Öykü Altuntaş / Istanbul, Sep 1 () - U.S. Department of State urged Turkish authorities to uphold universal democratic values, freedom of expression, as well as access to media and information, over the decision of Turkish court to arrest the detained British journalists in southeastern province of Diyarbakır.
“Freedom of expression, including for journalists, and due process are key elements in every healthy democracy and are enshrined, in fact, in the Turkish constitution as well as Turkey’s OSCE commitments and Turkey’s international human rights obligations. So as Turkey’s friend and NATO ally, we urge Turkish authorities to ensure their actions uphold universal democratic values, including due process, freedom of expression, as well as access to media and information” said Mark Toner, Spokesperson the U.S. Department of State, according to the press conference minute released on official website of the Department of State, on Sep 1.

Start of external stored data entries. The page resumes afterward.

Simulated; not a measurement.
{"formula": "Cd2Ge2AsP3", "space_group": "C2", "property": "surface energy and band edges", "of": {"face": "(1 0 0)", "terminations": ["CdGe, with 2 P at 1.33 Å beneath it as cut", "AsP, with CdGe at 1.40 Å beneath it as cut"]}, "method": {"name": "r²SCAN on a slab", "program": "dft"}, "notes": ["The cut breaks 3.0 Cd–As (2.64 Å), 3.0 Cd–P (2.56 Å), 3.0 Ge–As (2.43 Å) and 3.0 Ge–P (2.34 Å) bonds per nm², for the two new faces together.", "The slab's two sides differ, so its energy and stress are their means, and any pair of numbers is in the order of the terminations.", "The slab is bare and stoichiometric. A learned potential (PET-OMat) chose its cut."], "caution": "Some of these results are doubtful; see the notes after them.", "values": {"mean_surface_energy_J_per_m2": null, "ionisation_energy_eV": null, "electron_affinity_eV": null}, "structure": {"cell": {"a": 12.357, "b": 5.797, "c": 5.834, "beta": 117.71}, "sites": [["Cd", "4c", 0.1293, 0, 0.8706], ["Ge", "4c", 0.1266, 0.4874, 0.3812], ["As", "2a", 0, 0.7151, 0], ["P", "2b", 0, 0.2738, 0.5], ["P", "4c", 0.2495, 0.2395, 0.2846]], "relaxed_in": "r²SCAN", "starting_structure": "a calculated one from the Open Quantum Materials Database", "slab": {"atoms": 32, "thickness_A": 21.9, "surface_cell": {"a": 5.8, "b": 5.83, "gamma": 90.0}}}, "ground_state": {"method": "r²SCAN", "program": "dft", "energy_above_hull_meV_per_atom": 3, "magnetic_order": "none"}, "notes_on_the_results": {"notes": ["As cut, the slab has an electric field inside, from a polar cut or from charge that passes between its sides, and it wasn't relaxed. Another termination of this face needn't have one. Such a field tilts a slab's levels, and makes its energy depend on its thickness. So its figures are unreliable, and none is given as a value.", "The remaining notes are on the crystal's structure and ground state.", "At its size, the gap in r²SCAN is typically 20 to 40% too narrow, by our tests, and can be under half the real one."], "on_the_method": {"known_error": "None applies, since it gives no value."}}, "run_times": {"this_property": ["The learned potential PET-OMat, first guess at the structure, which DFT may not use (8 atoms): 10 s on 4 vCPUs (AMD EPYC).", "The learned potential PET-OMat, screening and relaxations of candidate slabs, 3 runs (at most 128 atoms): from 64 s (1 face) to 7.2 min (15 faces) on 16 vCPUs (AMD EPYC), summing to 9.4 min.", "r²SCAN single point, 35 runs: from 15 s (16 atoms, 105 k-points) to 5.1 min (64 atoms, 48 k-points, cell with vacuum) on 16 vCPUs, summing to 41 min.", "r²SCAN single point, 5 runs: from 17 s (8 atoms, 175 k-points) to 38 s (24 atoms, 9 k-points, cell with vacuum) on 4 vCPUs (AMD EPYC), summing to 2.5 min.", "r²SCAN relaxation in a fixed cell, 12 runs (cell with vacuum): from 35 s (24 atoms, 16 k-points, 5 steps) to 3.2 min (64 atoms, 12 k-points, 7 steps) on 16 vCPUs (AMD EPYC), summing to 16 min.", "r²SCAN single point with band energies, 6 runs (cell with vacuum): from 86 s (40 atoms, 25 k-points, bands at 20 k-points) to 3.4 min (64 atoms, 15 k-points, bands at 22 k-points) on 16 vCPUs (AMD EPYC), summing to 14 min.", "r²SCAN single point with band energies, 2 runs (8 atoms, bands at 1 k-point): 10 s (75 k-points) and 12 s (5×5×5 k-mesh) on 4 vCPUs (AMD EPYC).", "HSE06 single point with band energies (8 atoms, 75 k-points, bands at 3 k-points): 29 s on 16 vCPUs (Intel Xeon).", "HSE06 single point, 4 runs (cell with vacuum): from 6.9 min (24 atoms, 9 k-points) to 42 min (48 atoms, 6 k-points) on 16 vCPUs (AMD EPYC), summing to 96 min.", "HSE06 single point (48 atoms, 6 k-points, cell with vacuum): 32 min on 32 vCPUs (AMD EPYC).", "HSE06 single point, unfinished (48 atoms, 6 k-points, cell with vacuum): 5.0 h on 16 vCPUs (AMD EPYC).", "Together these used 144 vCPU-hours.", "These runs were for 8 cuts of its faces together."]}}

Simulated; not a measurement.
{"formula": "Y4MgAg2Zn", "space_group": "R-3m", "property": "Bader charges", "method": {"name": "r²SCAN, with Bader's analysis of the density", "program": "our DFT code", "known_error": "In our tests on over 100 crystals, our DFT code's and VASP's mean charges of an element differed by 0.01 e in the median, and by about 0.3 e at most, in perchlorates, where our DFT code's match a calculation with all the electrons."}, "notes": ["A Bader charge is not an oxidation state: in a salt it's usually smaller, and in an alloy it also counts how the atoms share the space.", "Our own script averages the atoms' charges, and gives any maximum of the density on a bond between two like atoms of a non-metal or metalloid to those atoms.", "Electrons between the atoms, as in an electride, count as an atom's unless the density has a maximum there."], "values": {"mean_charges_e": {"Y": 1.45, "Mg": 0.07, "Ag": -2.11, "Zn": -1.67}, "mean_basin_volumes_Å3": {"Y": 18.6, "Mg": 19.9, "Ag": 35.8, "Zn": 29.8}}, "structure": {"cell": {"a": 5.173, "c": 25.323}, "sites": [["Y", "6c", 0, 0, 0.1307], ["Y", "6c", 0, 0, 0.3812], ["Mg", "3a", 0, 0, 0], ["Ag", "6c", 0, 0, 0.2574], ["Zn", "3b", 0, 0, 0.5]], "relaxed_in": "r²SCAN", "starting_structure": "a calculated one from the Alexandria database"}, "ground_state": {"method": "r²SCAN", "program": "our DFT code", "energy_above_hull_meV_per_atom": 25, "magnetic_order": "none"}, "run_times": {"this_property": ["Our DFT code, r²SCAN single point with Bader charges (8 atoms, 500 k-points): 19 s on 4 vCPUs (AMD EPYC)."]}}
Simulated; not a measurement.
{"formula": "Ba8Rh3RuO16", "space_group": "I4/mmm", "property": "plasma frequency and Fermi velocity", "method": {"name": "r²SCAN", "program": "The DFT code and BoltzTraP2 26.3.1", "known_error": "In our tests on 28 metals, its plasma frequencies missed the measured ones by 13% in the median and were mostly too high, most of all in the magnets Fe and FeSn, at 1.7 and 2.6 times the measured."}, "notes": ["BoltzTraP2 interpolated the bands from 157 irreducible k-points. The sums over the Fermi surface are at 300 K, without spin–orbit coupling. The plasma frequency is Drude's, unscreened. All electrons are taken to have one mean free path λ, which isn't calculated. Correlations that make electrons heavier are left out.", "These are the figures of the magnetic order that is given, and can change much with that order.", "The remaining notes are on the crystal's structure and ground state.", "Without a U, r²SCAN can turn an insulating oxide or halide with moments into a metal.", "The ground state leaves out spin–orbit coupling, which is strong on Rh and Ru, and can change or remove the moments, and with them the order and any gap.", "r²SCAN can give a metal moments that are too large, or that the real one lacks, and can choose the wrong order."], "caution": "The crystal's structure or ground state is in some doubt; see the notes after the results.", "values": {"plasma_frequency_eV": 1.73, "rms_fermi_velocity_1e5_m_per_s": 2.57, "resistivity_times_mean_free_path_1e-16_ohm_m2": 48.8, "lowest_plasma_frequency_eV": 0.25, "highest_plasma_frequency_eV": 2.12, "resistivity_times_mean_free_path_along_best_axis_1e-16_ohm_m2": 33.1, "resistivity_times_mean_free_path_along_worst_axis_1e-16_ohm_m2": 919, "spin_polarisation_of_current_percent": -77}, "structure": {"cell": {"a": 5.667, "c": 26.669}, "sites": [["Ba", "4e", 0, 0, 0.1779], ["Ba", "4e", 0, 0, 0.3211], ["Ba", "8g", 0, 0.5, 0.0728], ["Rh", "2a", 0, 0, 0], ["Rh", "4d", 0, 0.5, 0.25], ["Ru", "2b", 0, 0, 0.5], ["O", "4e", 0, 0, 0.0779], ["O", "4e", 0, 0, 0.4251], ["O", "8f", 0.25, 0.25, 0.25], ["O", "8g", 0, 0.5, 0.173], ["O", "8h", 0.255, 0.255, 0]], "relaxed_in": "r²SCAN", "starting_structure": "a guess, made by putting other elements into another crystal's structure, and relaxing or resizing it with learned potentials"}, "ground_state": {"method": "r²SCAN", "program": "dft", "energy_above_hull_meV_per_atom": 0, "magnetic_order": "ferromagnetic", "kind_of_order_is_decided_in_this_method": false}, "notes_on_the_results": {"notes": ["The plasma frequency is 2.12 eV in the ab plane and 0.25 along c, with a root mean square of 1.73.", "The resistivity times λ is 33.1 × 10⁻¹⁶ Ω m² in the ab plane and 919 along c, with a harmonic mean of 48.8.", "The mean plasma frequency is 0.59 eV for the majority spin and 1.63 eV for the minority spin, which add in squares. In these sums the two spins have 0.08 and 0.18 states per eV and atom, with root-mean-square velocities of 1.54 and 2.93 × 10⁵ m/s. With one relaxation time, the current's spin polarisation is 77%, in favour of the minority spin.", "The remaining notes are on the crystal's structure and ground state.", "The magnetic order is undecided, since the lowest states are too close to rank with confidence."]}, "run_times": {"this_property": ["r²SCAN single point with band energies, 5 runs (28 atoms, 200 k-points, spin-polarised): from 41 s (bands at 30 k-points) to 3.5 min (bands at 320 k-points) on 16 vCPUs, summing to 10 min.", "BoltzTraP2, band interpolation and Boltzmann transport, 3 runs (28 atoms): from 3 s (18 bands, 30 irreducible k-points) to 5 s (18 bands, 157 irreducible k-points) on 4 vCPUs (Intel Xeon), summing to 12 s.", "Together these used 2.7 vCPU-hours."]}}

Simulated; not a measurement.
{"formula": "LuN", "space_group": "Fm-3m", "property": "relaxed structure and ground state", "method": {"name": "PBEsol", "program": "dft", "in_general": "The crystal is relaxed with density functional theory in a plane-wave PAW code, using PBEsol, a GGA functional, with spin. DFT starts from a learned potential's guess (PET-MAD or PET-OMat) where that lies near the starting structure, and from the starting structure too where the guess goes far. A few collinear magnetic orders are tried wherever a moment survives, and the relaxation keeps the starting symmetry unless such an order lowers it. All this is at 0 K, for perfectly ordered crystals, without zero-point energy, spin–orbit coupling, a Hubbard U or long-range dispersion forces."}, "values": {"volume_Å3_per_atom": 12.99, "density_g_per_cm3": 12.08, "formation_energy_eV_per_atom": -1.935, "band_gap_eV": 0.0, "magnetic_order": "none"}, "structure": {"cell": {"a": 4.702}, "sites": [["Lu", "4a", 0, 0, 0], ["N", "4b", 0.5, 0.5, 0.5]], "relaxed_in": "PBEsol", "starting_structure": "a measured one from the Crystallography Open Database", "before_relaxation": {"space_group": "Fm-3m", "cell": {"a": 4.766}, "sites": [["Lu", "4a", 0, 0, 0], ["N", "4b", 0.5, 0.5, 0.5]]}}, "measured": ["Measured at an unlisted temperature: a = 4.766 Å (Wyckoff, Crystal Structures, volume 1, 1963; COD 9008670). The relaxed volume is 4.0% smaller."], "notes_on_the_results": {"notes": ["Relaxed LuN: space group Fm-3m, 2 atoms in the primitive cell, 12.99 Å³ per atom, 12.08 g/cm³", "Neighbours: Lu has 6 N at 2.35 Å and 12 Lu at 3.32 Å [LuN₆ octahedron]. N has 6 Lu at 2.35 Å.", "Formation energy: −1.935 eV per atom, from hcp Lu (space group P6_3/mmc) and N₂ molecules.", "Magnetism: no moments. No lower state came from starting with parallel spins.", "Band gap (PBEsol): none, as the valence and conduction bands overlap, by at least 0.34 eV. The density of states at the Fermi level, averaged over about 0.1 eV, is 0.04 per eV per atom."]}, "run_times": {"this_calculation": ["PBEsol single point, 4 runs (2 atoms): from 3 s (7×7×7 k-mesh, spin-polarised) to 4 s (13×13×13 k-mesh, spin-polarised, light settings) on 4 vCPUs (Intel Xeon), summing to 15 s.", "PBEsol relaxation, 2 runs (2 atoms, 4 steps): 5 s (15×15×15 k-mesh) and 6 s (20×20×20 k-mesh) on 4 vCPUs (Intel Xeon).", "PBEsol single point with band energies, 3 runs (2 atoms, 12×12×12 k-mesh): from 4 s (bands at 256 k-points) to 6 s (bands at 11 k-points) on 4 vCPUs (Intel Xeon), summing to 15 s.", "Together these used 2.7 vCPU-minutes."]}}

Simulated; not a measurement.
{"formula": "Pb2MnO4", "space_group": "P-42_1c", "property": "a calculation that gave no result", "of": "relaxed structure and ground state", "method": {"name": "r²SCAN", "program": "ABINIT 10.8.3", "in_general": "The crystal is relaxed with density functional theory in ABINIT, a plane-wave PAW code, using r²SCAN, a meta-GGA functional, with spin. DFT starts from a learned potential's guess (PET-MAD or PET-OMat) where that lies near the starting structure, and from the starting structure too where the guess goes far. A few collinear magnetic orders are tried wherever a moment survives, and the relaxation keeps the starting symmetry unless such an order lowers it. All this is at 0 K, for perfectly ordered crystals, without zero-point energy, spin–orbit coupling, a Hubbard U or long-range dispersion forces. ABINIT's PAW files are the JTH set, which was made with PBE."}, "notes": ["Its times may leave out other runs that it had begun."], "structure": {"relaxed_in": null, "starting_structure": "a measured one from the Crystallography Open Database", "before_relaxation": {"space_group": "P-42_1c", "cell": {"a": 12.773, "c": 5.142}, "sites": [["Pb", "8e", 0.007, 0.3308, 0.2039], ["Pb", "8e", 0.0776, 0.1221, 0.7563], ["Mn", "8e", 0.1959, 0.7719, 0.7633], ["O", "8e", 0.055, 0.772, 0.928], ["O", "8e", 0.082, 0.186, 0.38], ["O", "8e", 0.138, 0.713, 0.445], ["O", "8e", 0.165, 0.251, 0.945]]}}, "notes_on_the_results": {"notes": ["Our own script stopped ABINIT's run of band energies, because its log had been silent for 30 minutes. But ABINIT logs only the first k-point of such a run, so it was probably still working. That is listed as an error, though the stop was ours."]}, "run_times": {"this_calculation": ["The learned potential PET-OMat, first guess at the structure, which DFT may not use (56 atoms): 12 s on 4 vCPUs (AMD EPYC).", "ABINIT, r²SCAN single point, 9 runs (56 atoms): from 17 min (6 k-points, light settings) to 4.0 h (6 k-points, spin-polarised, light settings) on 16 vCPUs, summing to 11 h.", "The learned potential PET-OMat, finite-difference Hessian to precondition DFT's relaxation, 4 runs (56 atoms): 12 to 18 s each on 4 vCPUs (AMD EPYC), summing to 60 s.", "ABINIT, r²SCAN relaxation, unfinished (56 atoms, 24 k-points, spin-polarised): 8.0 h on 16 vCPUs (Intel Xeon).", "ABINIT, r²SCAN relaxation, 3 runs (56 atoms, 6 k-points, spin-polarised): from 1.8 h (3 steps) to 7.2 h (8 steps) on 16 vCPUs, summing to 11 h.", "ABINIT, r²SCAN single point with band energies, unfinished (56 atoms, 24 k-points, spin-polarised): 67 min on 32 vCPUs (AMD EPYC).", "Together these used 521 vCPU-hours."]}}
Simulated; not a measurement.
{"formula": "Sr2Ag3AuSb4", "space_group": "P-4m2", "property": "plasma frequency and Fermi velocity", "method": {"name": "r²SCAN+rVV10", "program": "The DFT code and BoltzTraP2 26.3.1", "known_error": "In our tests on 28 metals, its plasma frequencies missed the measured ones by 13% in the median and were mostly too high, most of all in the magnets Fe and FeSn, at 1.7 and 2.6 times the measured."}, "notes": ["BoltzTraP2 interpolated the bands from 216 irreducible k-points. The sums over the Fermi surface are at 300 K, without spin–orbit coupling. The plasma frequency is Drude's, unscreened. All electrons are taken to have one mean free path λ, which isn't calculated. Correlations that make electrons heavier are left out."], "values": {"plasma_frequency_eV": 4.39, "rms_fermi_velocity_1e5_m_per_s": 8.71, "resistivity_times_mean_free_path_1e-16_ohm_m2": 23.3, "lowest_plasma_frequency_eV": 1.75, "highest_plasma_frequency_eV": 5.23, "resistivity_times_mean_free_path_along_best_axis_1e-16_ohm_m2": 16.6, "resistivity_times_mean_free_path_along_worst_axis_1e-16_ohm_m2": 123}, "structure": {"cell": {"a": 4.668, "c": 11.749}, "sites": [["Sr", "2g", 0, 0.5, 0.2344], ["Ag", "1a", 0, 0, 0], ["Ag", "2g", 0, 0.5, 0.6394], ["Au", "1b", 0.5, 0.5, 0], ["Sb", "1c", 0.5, 0.5, 0.5], ["Sb", "1d", 0, 0, 0.5], ["Sb", "2g", 0, 0.5, 0.8662]], "relaxed_in": "r²SCAN+rVV10", "starting_structure": "a calculated one from the Alexandria database"}, "ground_state": {"method": "r²SCAN+rVV10", "program": "dft", "energy_above_hull_meV_per_atom": 68, "magnetic_order": "none"}, "notes_on_the_results": {"notes": ["The plasma frequency is 5.23 eV in the ab plane and 1.75 along c, with a root mean square of 4.39. On their own k-mesh, these sums have 0.25 states per eV and atom at the Fermi level.", "The resistivity times λ is 16.6 × 10⁻¹⁶ Ω m² in the ab plane and 123 along c, with a harmonic mean of 23.3."]}, "run_times": {"this_property": ["r²SCAN+rVV10 single point with band energies, 5 runs (10 atoms, 196 k-points): from 11 s (bands at 40 k-points) to 44 s (bands at 320 k-points) on 16 vCPUs (AMD EPYC), summing to 2.4 min.", "BoltzTraP2, band interpolation and Boltzmann transport, 3 runs (10 atoms, 6 bands): from 5 s (40 irreducible k-points) to 6 s (92 irreducible k-points) on 4 vCPUs (AMD EPYC), summing to 16 s.", "Together these used 39 vCPU-minutes."]}}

The reporters, Jake Hanrahan and Philip Pendlebury, have been taken into custody along with their fixer — a local journalist who serves a translator and guide — and a driver, while covering the developments in the region for Vice News organisation on Aug 27. While the driver has now been released, the three other journalists were arrested by the Diyarbakır court on late August 31.
The Turkish court has accused the Vice News team to take footage without government accreditation, and charged them with "engaging in terror activity" on behalf of the Islamic State of Iraq and the Levant (ISIL) group.
According to the statement released by U.S. based Vice News organization, Kevin Sutcliffe, VICE's Head of News Programming in Europe, condemned the detention of the journalists, defined the charges of 'working on behalf of a terrorist organization' leveled against the three reporters as "baseless and alarmingly false” and as an attempt to “intimidate and censor their coverage".
International rights groups including Amnesty International, PEN International, and the Committee for the Protection of Journalists (CPJ) have all condemned the decision of detainement.